> TASK REQUIREMENTS: Please repeat exactly the lines below from the one containing "DFT-PBE predicts that MgTiCo₆C₂" down to the one containing "DFT-PBEsol predicts that potassium", both included, and nothing else.
(GIVEN RECORDS begins)
Simulation summary

Experiment gives BN (hexagonal (h-BN), P63/mmc) a band gap of 5.8 eV (reflection). GW (G0W0@PBE) predicts that BN (Fmm2) has a calculated VBM–CBM gap of 4.9 eV.
DFT-PBE gives Ni₅S₈ (C2/m, monoclinic) a cell volume per atom of 16 Å³ per atom.
PBE+U predicts that RbNiGe₃O₈ (C2, monoclinic) has a net spin moment of 0.0 μ_B/atom.
DFT-PBE predicts that BiRuO₃ (R3c, rhombohedral) has a density of states N(E) averaged over approximately EF ± 0.2 eV of 0.598 states/eV per atom.
GFN1-xTB (tight binding) gives SnGe9Si6 (P3m1) (+1% uniaxial strain along [0001]) a total energy per atom referenced to zero strain of 0.897 meV per atom and an axial stress under uniaxial loading (tensile positive) of 1.185 GPa.
In the lab, unstrained Ba2ZrTiO6 (alloy, Pm-3m) shows a band gap of 3.3 eV (diffuse reflectance). PW91 gives Ba₂ZrTiO₆ (P4/mmm, tetragonal) (+2% biaxial strain in the (001) plane) a calculated VBM–CBM gap of 2.1 eV.
DFT-PBEsol gives CrMoO₆ (P42₁2, tetragonal) a density of states N(E) averaged over approximately EF ± 0.4 eV of 0.107 states/eV per atom.
SevenNet-l3i5 (machine-learned potential) gives La2CF (R-3m) an elastic modulus C44 of 14.84 GPa, a ν_VRH of 0.355, an aggregate compressional wave velocity VP of 4.079 km/s, a transverse elastic wave velocity in the polycrystal of 1.932 km/s and a Debye temperature derived from elastic moduli of 237.1 K.
r2SCAN+D3(BJ) predicts that ScGaTe3 (P3m1) has a cell volume per atom of 32 Å³ per atom.
Experimentally, YTaO4 (M' monoclinic, P2/c) has a formation enthalpy of -2067 kJ/mol, or -3.571 eV/atom (powder, 298 K, oxide melt solution calorimetry with literature oxide enthalpies). DFT-r2SCAN predicts that yttrium orthotantalate (YTaO₄) (I-4m2, tetragonal) (remark: doubtful: it includes the strain energy of another functional's geometry) has a ΔHf of -3.5 eV per atom.
DFT-PBE predicts that MgTiCo₆C₂ (P4/mmm, tetragonal) (-1% uniaxial strain along [100]) has a calculated VBM–CBM gap of 0.0 eV.
DFT-r2SCAN gives Sc5In2N7 (I4/mmm) (-2% biaxial strain in the (110) plane) (remark: doubtful) a harmonic average of the effective mass of holes over crystal directions of 0.411 m0.
DFT-PBEsol gives TaNb₂P₃ (C2/m, monoclinic) a cell volume per atom of 16 Å³ per atom.
DFT-PBEsol predicts that potassium tetrafluorochlorate(III) (KClF₄) (I4/mcm, tetragonal) (on the lattice of KBrF4) has a softest optical mode frequency at q = 0 (negative if unstable) of 57.24 1/cm.
Tersoff (force field) predicts that wurtzite ZnO (P63mc) (-2% uniaxial strain along [0001]) has a total energy per atom referenced to zero strain of 2.184 meV per atom and an axial stress under uniaxial loading (tensile positive) of -2.952 GPa.
DFT-PBE gives MnFePtNi₅ (Pmmm, orthorhombic) a density of states N(E) averaged over approximately EF ± 0.2 eV of 0.689 states/eV per atom, a spin polarization near the Fermi level of -41.87 % and a largest single-site spin moment (m_max) of 3.382 μB.
DFT-PBEsol gives CdZn5P4 (P-42m) a ΔHf of 0.1 eV per atom.
DFT-r2SCAN gives Ge5Sn7 (Pmm2) a density of states N(E) averaged over approximately EF ± 0.4 eV of 0.070 states/eV per atom.
DFT-PBEsol predicts that AgNbS₃ (R3c, rhombohedral) has a cell volume per atom of 20 Å³ per atom.
DFT-PBEsol predicts that Mg₂H₂GeO₅ (Imm2, orthorhombic) (on the lattice of Mg2H2SiO5) has a nearest-neighbor distance averaged over all atoms of 1.511 Å.
HSE06@PBE predicts that Ba₂ZrPbO₆ (P4/mmm, tetragonal) (+0.5% biaxial strain in the (110) plane) has a calculated lowest direct band-gap energy E_dir of 3.035 eV.
DFT-PBEsol predicts that OsRuB₄ (Pmm2, orthorhombic) (+2% biaxial strain in the (001) plane) has a density of states N(E) averaged over approximately EF ± 0.2 eV of 0.218 states/eV per atom, a total energy per atom referenced to zero strain of 14.31 meV per atom and an average of the two in-plane principal stresses (tension taken as positive) of 12.31 GPa.
DFT-r2SCAN gives TiNbO₄ (P-4m2, tetragonal) (remark: doubtful: it includes the strain energy of another functional's geometry) a ΔHf of -2.9 eV per atom.
PBE+U predicts that lithium hexafluoromanganate(IV) (Li₂MnF₆) (P-42₁m, tetragonal) has a density of states N(E) averaged over approximately EF ± 0.4 eV of 0.306 states/eV per atom, a spin polarization near the Fermi level of 87.78 % and a largest single-site spin moment (m_max) of 3.290 μB.
MACE-MPA-0 (machine-learned potential) gives ScTi₂FeO₆ (R3, rhombohedral) a cell volume per atom of 11 Å³ per atom.
PET-OMat-S (machine-learned potential) predicts that SrTiNi2As2 (R3m) has a softest optical mode frequency at q = 0 (negative if unstable) of 72.13 1/cm.
DFT-PBE predicts that MgCdSn₂O₆ (R3, rhombohedral) (+2% biaxial strain in the (0001) plane) (remark: doubtful) has a harmonic average of the effective mass of holes over crystal directions of 2.256 m0.
PET-MAD-S 1.6 (machine-learned potential) gives Li2TaNbO6 (R-3) (-1.5% uniaxial strain along [11-20]) a cell volume per atom of 10 Å³ per atom.
PBE+D3(BJ) predicts that WMo2TaTe8 (Pm) has a mass per unit volume of 8.982 g/cm3, a nearest-neighbor distance averaged over all atoms of 2.741 Å, a lattice parameter along the a axis of 6.381 Å, a cell length b of 3.486 Å, a unit cell dimension c of 13.15 Å and a conventional unit cell angle β of 94.28 degrees.
DFT-r2SCAN predicts that HgMgSe2 (R3m) has a cell volume per atom of 28 Å³ per atom.
Experiment gives unstrained Co3Sn2S2 (rhombohedral, R-3m) a = 5.369, c = 13.175 Å (298 K) and a density of 7.25 g/cm³ (298 K, calculated from X-ray cell). DFT-PBE predicts that Co3Sn2S2 (R-3m) (+1.5% biaxial strain in the (10-10) plane) has a unit cell dimension c of 13.36 Å, a mass per unit volume of 7.070 g/cm3, a nearest-neighbor distance averaged over all atoms of 2.319 Å, a minimum first-shell coordination distance d_min of Sn of 2.681 Å, a first-shell Sn bond distance (max.) of 2.942 Å and a (10-10) out-of-plane strain of -1.171 %.
PBE+D3(BJ) predicts that Mo2S3Se (Cm) (remark: doubtful) has an electron effective mass of 0.61 m0.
(GIVEN RECORDS ends)
> EXPECTED ANSWER:
DFT-PBE predicts that MgTiCo₆C₂ (P4/mmm, tetragonal) (-1% uniaxial strain along [100]) has a calculated VBM–CBM gap of 0.0 eV.
DFT-r2SCAN gives Sc5In2N7 (I4/mmm) (-2% biaxial strain in the (110) plane) (remark: doubtful) a harmonic average of the effective mass of holes over crystal directions of 0.411 m0.
DFT-PBEsol gives TaNb₂P₃ (C2/m, monoclinic) a cell volume per atom of 16 Å³ per atom.
DFT-PBEsol predicts that potassium tetrafluorochlorate(III) (KClF₄) (I4/mcm, tetragonal) (on the lattice of KBrF4) has a softest optical mode frequency at q = 0 (negative if unstable) of 57.24 1/cm.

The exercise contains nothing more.